From the Series: Academic Precarity in American Anthropology: A Forum
One theme shared by many of the contributions to this forum is a call to attend more closely to statistics. Yet, as this proposal is made in the name of understanding our collective plight more clearly and perhaps even finding ways out of it, I find myself wondering why it is that cultural anthropologists are turning to statistical analysis as one of the privileged ways to understand and address the issue of academic precarity. I do not mean to write off this suggestion altogether. But I do want to examine the conditions of possibility for this dissonance between a turn to quantification in understanding the labor market that we face and an otherwise deep suspicion of quantification in much of our scholarship.

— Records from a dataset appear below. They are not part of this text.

Task: estimate the r2SCAN result for an O atom (neighbours Ga at 1.87 Å (which has 4 O), Ga at 1.88 Å (4 O), Zn at 2.00 Å (3 O); 3.35 Å from the defect) at an O vacancy holding one H (charge 0; as H on metal; the missing O was bonded to 2 Ga and 1 Zn; nearest metals Ga at 1.8 Å, Zn at 2.0 Å, Ga at 2.9 Å, Zn at 3.0 Å and Zn at 3.1 Å) in non-crystalline Ga-Zn oxide of metal composition Ga:Zn = 1:1 (remark: a learned potential made the glass; this form is never the stable one in HSE06).
Answer: s-orbital spin population in the atom's PAW sphere 0.007 electrons and p component of the local spin magnetization in the PAW sphere 0.051 electrons

Task: estimate the r2SCAN result for an In atom (neighbours O at 2.10, 2.10, 2.23, 2.24, 2.40 and 2.44 Å; nearest metal Ga at 3.07 Å; 3.75 Å from the defect) at an O vacancy (charge +1; the missing O was bonded to 1 In and 3 Ga; nearest metals Ga at 1.6 Å, Ga at 1.8 Å, Ga at 2.3 Å, In at 2.4 Å and Ga at 3.2 Å) in a-InGaZnO (In:Ga:Zn = 1:3:2) (remark: a learned potential made the glass; this form is never the stable one in HSE06).
Answer: s-orbital spin population in the atom's PAW sphere 0.002 electrons, p component of the local spin magnetization in the PAW sphere 0.000 electrons and local d spin magnetization in the PAW sphere 0.000 electrons

Task: estimate the HSE06 on r²SCAN geometries result for an O atom (neighbours Ga at 1.94 Å (which has 4 O), Ga at 1.98 Å (4 O), Zn at 2.03 Å (4 O), In at 2.32 Å (4 O); 3.52 Å from the defect) at an O vacancy holding one H (charge 0; as H on metal; the missing O was bonded to 1 In and 2 Ga; nearest metals Ga at 1.7 Å, In at 2.3 Å, Ga at 2.5 Å, Ga at 3.5 Å and Zn at 3.6 Å) in InGaZnO₄ in a low-density amorphous state at 5.53 g/cm³ (remark: a learned potential made the glass; it may ionize in a larger cell; this form is never the stable one in HSE06).
Answer: s-orbital spin population in the atom's PAW sphere 0.013 electrons and p component of the local spin magnetization in the PAW sphere 0.058 electrons

Q: What does r2SCAN give for an In atom (neighbours O at 2.09, 2.10, 2.13 and 2.22 Å; H at 2.23 Å; nearest metal Ga at 2.76 Å; 1.84 Å from the defect) at an O vacancy holding one H (charge 0; as H on metal; the missing O was bonded to 1 In, 2 Ga and 1 Zn; nearest metals Ga at 1.7 Å, In at 1.8 Å, Ga at 2.1 Å, Zn at 2.6 Å and Zn at 3.6 Å) in amorphous In-Ga-Zn oxide (In:Ga:Zn = 1:2:1) (remark: a learned potential made the glass; this form is never the stable one in HSE06)?
A: The s-orbital spin population in the atom's PAW sphere is 0.045 electrons, the p component of the local spin magnetization in the PAW sphere is 0.054 electrons and the local d spin magnetization in the PAW sphere is 0.015 electrons.

Task: estimate the r2SCAN result for a Ga atom (neighbours O at 1.84, 1.85 and 1.89 Å; nearest metal Ga at 3.17 Å; 3.75 Å from the defect) with the most spin in its sphere at an O vacancy holding two H (charge +1; as one H on metal and a hydroxyl; the missing O was bonded to 3 Ga; nearest metals Ga at 2.0 Å, Ga at 2.2 Å, Ga at 2.6 Å, Ga at 2.7 Å and Ga at 2.9 Å) in a-Ga₂O₃ (remark: a learned potential made the glass; this form is never the stable one in HSE06).
Answer: s-orbital spin population in the atom's PAW sphere 0.147 electrons, p component of the local spin magnetization in the PAW sphere 0.133 electrons and local d spin magnetization in the PAW sphere 0.002 electrons

Q: What does HSE06 on r²SCAN geometries give for an O atom (neighbours Zn at 2.01 Å (which has 4 O), Zn at 2.03 Å (4 O), Zn at 2.09 Å (4 O), In at 2.24 Å (5 O); 2.35 Å from the defect) at interstitial H (charge 0; as H on metal; nearest metals Zn at 1.8 Å, Zn at 1.8 Å, Zn at 2.9 Å, Zn at 3.1 Å and In at 3.6 Å) in non-crystalline In-Zn oxide of metal composition In:Zn = 1:1 (remark: a learned potential made the glass; this form is never the stable one in HSE06)?
A: The s-orbital spin population in the atom's PAW sphere is 0.008 electrons and the p component of the local spin magnetization in the PAW sphere is 0.204 electrons.

Q: What does LAK on r²SCAN geometries give for an O atom (neighbours Zn at 1.95 Å (which has 4 O), Zn at 2.01 Å (4 O), Zn at 2.08 Å (4 O), Ga at 2.10 Å (4 O); 2.51 Å from the defect) at an O vacancy (charge +1; the missing O was bonded to 2 In, 1 Ga and 1 Zn; nearest metals Ga at 1.8 Å, In at 2.3 Å, In at 2.4 Å, Zn at 2.5 Å and Ga at 3.2 Å) in a-InGaZnO (In:Ga:Zn = 2:1:3) (remark: a learned potential made the glass; it may ionize in a larger cell; this form is never the stable one in HSE06)?
A: The s-orbital spin population in the atom's PAW sphere is 0.006 electrons and the p component of the local spin magnetization in the PAW sphere is 0.034 electrons.

Q: What does HSE06 on r²SCAN geometries give for a Zn atom (neighbours O at 1.97, 1.98, 1.98 and 2.00 Å; nearest metal Zn at 2.79 Å; 3.03 Å from the defect) at interstitial H (charge 0; as H on metal; nearest metals Zn at 1.7 Å, Zn at 1.7 Å, Ga at 2.9 Å, Zn at 3.0 Å and Zn at 3.1 Å) in amorphous Ga-Zn oxide (Ga:Zn = 1:5) (remark: a learned potential made the glass; the structure isn't a minimum in HSE06; this form is never the stable one in HSE06)?
A: The s-orbital spin population in the atom's PAW sphere is -0.002 electrons, the p component of the local spin magnetization in the PAW sphere is -0.001 electrons and the local d spin magnetization in the PAW sphere is 0.004 electrons.

Task: estimate the r2SCAN result for a Ga atom (neighbours O at 1.89, 1.91, 1.94, 2.00 and 2.04 Å; nearest metal Zn at 2.99 Å; 4.45 Å from the defect) at an O vacancy (charge +1; the missing O was bonded to 2 Ga and 1 Zn; nearest metals Ga at 1.6 Å, Zn at 2.0 Å, Ga at 2.5 Å, Ga at 2.8 Å and Ga at 3.2 Å) in non-crystalline Ga-Zn oxide of metal composition Ga:Zn = 5:1 (remark: a learned potential made the glass; this form is never the stable one in HSE06).
Answer: s-orbital spin population in the atom's PAW sphere 0.006 electrons, p component of the local spin magnetization in the PAW sphere 0.003 electrons and local d spin magnetization in the PAW sphere 0.001 electrons

Q: What does r2SCAN give for an O atom (neighbours Ga at 1.85 Å (which has 3 O), In at 2.14 Å (5 O), In at 2.19 Å (6 O); 3.09 Å from the defect) at an O vacancy (charge +1; the missing O was bonded to 3 Ga; nearest metals Ga at 1.6 Å, Ga at 1.8 Å, Ga at 2.4 Å, Ga at 3.6 Å and Ga at 3.7 Å) in a-InGaZnO (In:Ga:Zn = 1:4:1) (remark: a learned potential made the glass; this form is never the stable one in HSE06)?
A: The s-orbital spin population in the atom's PAW sphere is 0.005 electrons and the p component of the local spin magnetization in the PAW sphere is 0.057 electrons.

Q: What does r2SCAN give for an In atom (neighbours O at 2.09, 2.11, 2.16, 2.17 and 2.58 Å; nearest metal In at 2.90 Å; 3.7 Å from the defect) at an O vacancy holding one H (charge 0; as H on metal; the missing O was bonded to 2 In and 2 Ga; nearest metals Ga at 2.0 Å, In at 2.3 Å, Ga at 2.4 Å, In at 2.4 Å and Ga at 3.4 Å) in non-crystalline In-Ga oxide of metal composition In:Ga = 3:1 (remark: a learned potential made the glass; it may ionize in a larger cell; this form is never the stable one in HSE06)?
A: The s-orbital spin population in the atom's PAW sphere is 0.043 electrons, the p component of the local spin magnetization in the PAW sphere is 0.041 electrons and the local d spin magnetization in the PAW sphere is 0.014 electrons.

Q: What does r2SCAN give for a Ga atom (neighbours O at 1.83, 1.85 and 1.86 Å; H at 1.63 Å; nearest metal Ga at 3.02 Å; 1.63 Å from the defect) at an O vacancy holding two H (charge +1; as two H on metals; the missing O was bonded to 1 Ga and 2 Zn; nearest metals Ga at 1.9 Å, Zn at 2.0 Å, Zn at 2.2 Å, Zn at 3.2 Å and Ga at 3.3 Å) in a-InGaZnO (In:Ga:Zn = 1:1:2) (remark: a learned potential made the glass; the structure isn't a minimum in HSE06; this form is never the stable one in HSE06)?
A: The s-orbital spin population in the atom's PAW sphere is 0.002 electrons, the p component of the local spin magnetization in the PAW sphere is 0.006 electrons and the local d spin magnetization in the PAW sphere is 0.002 electrons.

Task: estimate the LAK on r²SCAN geometries result for a Zn atom (neighbours O at 1.90, 2.03 and 2.06 Å; nearest metal Zn at 2.61 Å; 2.2 Å from the defect) at an O vacancy (charge +1; the missing O was bonded to 1 In, 1 Ga and 1 Zn; nearest metals In at 2.1 Å, Zn at 2.2 Å, Ga at 2.5 Å, Zn at 3.4 Å and Zn at 3.5 Å) in a-InGaZnO (In:Ga:Zn = 2:1:2) (remark: a learned potential made the glass; it may ionize in a larger cell; this form is never the stable one in HSE06).
Answer: s-orbital spin population in the atom's PAW sphere 0.033 electrons, p component of the local spin magnetization in the PAW sphere 0.034 electrons and local d spin magnetization in the PAW sphere 0.009 electrons

Task: estimate the r2SCAN result for an In atom (neighbours O at 2.08, 2.09, 2.09, 2.19 and 2.26 Å; nearest metal In at 3.14 Å; 4.9 Å from the defect) at an O vacancy (charge +1; the missing O was bonded to 2 In and 1 Ga; nearest metals Ga at 1.7 Å, In at 2.1 Å, In at 2.4 Å, Ga at 3.4 Å and Zn at 3.5 Å) in a-InGaZnO (In:Ga:Zn = 3:1:2) (remark: a learned potential made the glass; this form is never the stable one in HSE06).
Answer: s-orbital spin population in the atom's PAW sphere 0.005 electrons, p component of the local spin magnetization in the PAW sphere 0.004 electrons and local d spin magnetization in the PAW sphere 0.001 electrons

Task: estimate the r2SCAN result for an In atom (neighbours O at 2.09, 2.19, 2.21, 2.26, 2.32 and 2.34 Å; nearest metal Zn at 3.00 Å; 5.55 Å from the defect) at an O vacancy (charge +1; the missing O was bonded to 1 In, 1 Ga and 1 Zn; nearest metals In at 2.1 Å, Ga at 2.2 Å, Zn at 2.4 Å, Zn at 3.2 Å and Ga at 3.2 Å) in amorphous In-Ga-Zn oxide (In:Ga:Zn = 1:3:6) (remark: a learned potential made the glass; it may ionize in a larger cell; this form is never the stable one in HSE06).
Answer: s-orbital spin population in the atom's PAW sphere 0.007 electrons, p component of the local spin magnetization in the PAW sphere 0.003 electrons and local d spin magnetization in the PAW sphere 0.001 electrons

Task: estimate the HSE06 on r²SCAN geometries result for an O atom (neighbours Ga at 1.88 Å (which has 4 O), In at 2.03 Å (4 O), In at 2.19 Å (5 O); 2.25 Å from the defect) at an O vacancy (charge +1; the missing O was bonded to 3 In and 1 Ga; nearest metals In at 1.9 Å, In at 2.1 Å, Ga at 2.4 Å, In at 2.6 Å and In at 3.8 Å) in non-crystalline In-Ga oxide of metal composition In:Ga = 1:1 (remark: a learned potential made the glass; this form is never the stable one in HSE06).
First-principles data

PBEsol on HSE06 bands + SOC gives ZnSiN2 in P3m1 (+1% biaxial strain in the (10-10) plane) an electron mobility (directional average, 300 K) of 455.8 cm² V⁻¹ s⁻¹, an average electron mobility μe parallel to the strain plane at 300 K of 449.7 cm² V⁻¹ s⁻¹, a μe,⊥(300 K) along the strain-plane normal of 468.0 cm² V⁻¹ s⁻¹, a directionally averaged hole mobility at 300 K of 37.07 cm² V⁻¹ s⁻¹, a μp (∥ strained plane, avg., 300 K) of 19.51 cm² V⁻¹ s⁻¹ and a μh (300 K, perpendicular to the strained plane) of 72.20 cm² V⁻¹ s⁻¹.
PET-MAD-S 1.6 (machine-learned potential) predicts that LaRuC in P4/nmm has a K0 of 97 GPa.
GGA-PBEsol predicts that NbCu2Ir in P4/mmm (on the lattice of NbRu2Ir) has a bulk resistivity × MFP, basal plane of 6.506 10⁻¹⁶ Ω m² and a ρλ along the c-axis of 14.49 10⁻¹⁶ Ω m².
GGA-PBE gives TaNbN2 in P-6m2 a theoretical band-gap energy of 0.00 eV.
Experimentally, ZrB2 (P6/mmm) has a volume of 10.18 Å³/atom (diffraction). GGA-PBE gives AlB2-type ZrB2 in P6/mmm a V/N of 10.3 Å3/atom.
MACE-MPA-0 (machine-learned potential) gives HfZrCSi in P4/mmm a Hill-averaged shear modulus GH of 96.16 GPa, a Young's modulus (Voigt–Reuss–Hill average) of 238.5 GPa, an elastic constant C11 of 275.6 GPa, an elastic constant C12 of 154.1 GPa, an elastic constant C13 of 44.77 GPa and an elastic constant C33 of 340.1 GPa.
As measured, GaSb (F-43m) has a band gap of 0.75 eV (zincblende, 300 K). PBE+D3 predicts that GaSb has a theoretical band-gap energy of 0.00 eV.
As measured, BAsO4 (I-4) has a volume of 11.26 Å³/atom (diffraction). rev-vdW-DF2 gives cristobalite-type BAsO4 in I-4 a V/N of 11.4 Å3/atom.
As measured, TiAl (phase not stated) has a resistivity of 48.5 μΩ cm (fused sample). r2SCAN meta-GGA predicts that γ-TiAl in P4/mmm has a basal-plane resistivity due to electron-phonon scattering at 300 K of 14.52 μΩ·cm, a phonon-limited electrical resistivity ρc at 300 K of 26.35 μΩ·cm, an electron-phonon coupling strength λ of 0.384 and an electronic mean free path at T = 300 K of 6.116 nm.
Measurements on NaCl (Fm-3m) find a band gap of 8.97 eV. BLYP gives NaCl a theoretical band-gap energy of 4.96 eV.
Experimentally, CeO2 (Fm-3m) at ambient pressure has a volume of 13.18 Å³/atom (298 K, diffraction). rev-vdW-DF2 gives ceria (CeO2) (at 4 GPa) a V/N of 13.3 Å3/atom.
PET-OMat-S (machine-learned potential) gives D022 NbGa3 (+0.75% biaxial strain in the (001) plane) an elastic strain energy of 1.833 meV/atom and a mean in-plane stress σ∥ (positive = tensile) of 2.409 GPa.
GGA-PBEsol predicts that BaHg in Pm-3m has a density of electronic states g(E) within roughly 0.2 eV on either side of the Fermi level of 0.696 states/eV per atom, an avg. Fermi velocity vF of 6.747 10⁵ m/s, a Hill-averaged shear modulus GH of 16.55 GPa, a Young's modulus (Voigt–Reuss–Hill average) of 41.69 GPa, an elastic constant C11 of 46.80 GPa and an elastic constant C12 of 19.89 GPa.
PBEsol0 gives CdZnS2 in P-4m2 a theoretical band-gap energy of 3.20 eV.
DFT-LDA gives In4P3Sb in I-42m (remark: doubtful: the gap is so narrow that the bands may be inverted) an electron effective mass of 0.02 m0.
DFT-LDA gives rock-salt LiCl in Fm-3m (+1.2% biaxial strain in the (001) plane) (remark: doubtful) a harmonic average of the effective mass of holes over crystal directions of 1.097 m0.
r2SCAN meta-GGA predicts that HfWTiC in P-6m2 has a density of electronic states g(E) within roughly 0.2 eV on either side of the Fermi level of 0.823 states/eV per atom.
DFT-LDA predicts that HfZrC in R3m has a V/N of 15.9 Å3/atom.
DFT-LDA predicts that MoRu2Al in Fm-3m has a V/N of 13.6 Å3/atom.
In experiments on BeO (P63mc), the shear modulus is 162 GPa (bromellite, isotropic average), the Young's modulus is 386 GPa (298 K), the C11 is 461 GPa (bromellite), the C12 is 126.5 GPa (single crystal, 300 K) and the C13 is 88.48 GPa (wurtzite, single crystal, 298 K, adiabatic). GGA-PBEsol predicts that wurtzite BeO has a Hill-averaged shear modulus GH of 154.1 GPa, a Young's modulus (Voigt–Reuss–Hill average) of 374.6 GPa, an elastic constant C11 of 437.8 GPa, an elastic constant C12 of 127.3 GPa and an elastic constant C13 of 91.18 GPa.
GGA-PBE gives Fe3Ag in Pm-3m (remark: doubtful: it includes the strain energy of another functional's geometry) a mixing enthalpy (reference states: Ag and Fe, both in space group Fm-3m) of 154.0 meV/atom.
GGA-PBEsol predicts that In2GaP3 in I-4m2 (on the lattice of In2AlP3) has a harmonic average of the effective mass of holes over crystal directions of 0.142 m0.
Measurements on VPt3 (phase not stated) find an ordered moment of 1 μB (for V, 1.7 K, atomically ordered). r2SCAN meta-GGA gives D022 VPt3 in I4/mmm a density of electronic states g(E) within roughly 0.2 eV on either side of the Fermi level of 0.759 states/eV per atom, an avg. Fermi velocity vF of 3.780 10⁵ m/s, a DOS spin polarization near EF of 43.20 % and a maximum local spin moment of 1.272 Bohr magnetons.
GGA-PBE predicts that MgCN2 in R-3m (+2.4% biaxial strain in the (0001) plane) has an elastic strain energy of 6.402 meV/atom and a mean in-plane stress σ∥ (positive = tensile) of 3.649 GPa.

How, even in the case of academic precarity, might we take seriously the basic anthropological insight that statistics are not simply objective representations of the truth but are constructed through specific onto-epistemological presuppositions that may not be universally valid? For example, a frame shared by many of the contributions to this forum is that of the U.S. labor market, with other geographies mentioned mostly as spaces of opportunity to be exploited by those with PhDs from American universities. Now, if a World Bank economist were to adopt such a framing, many of us would be quick to criticize them for engaging in a logic of ethnocentrism.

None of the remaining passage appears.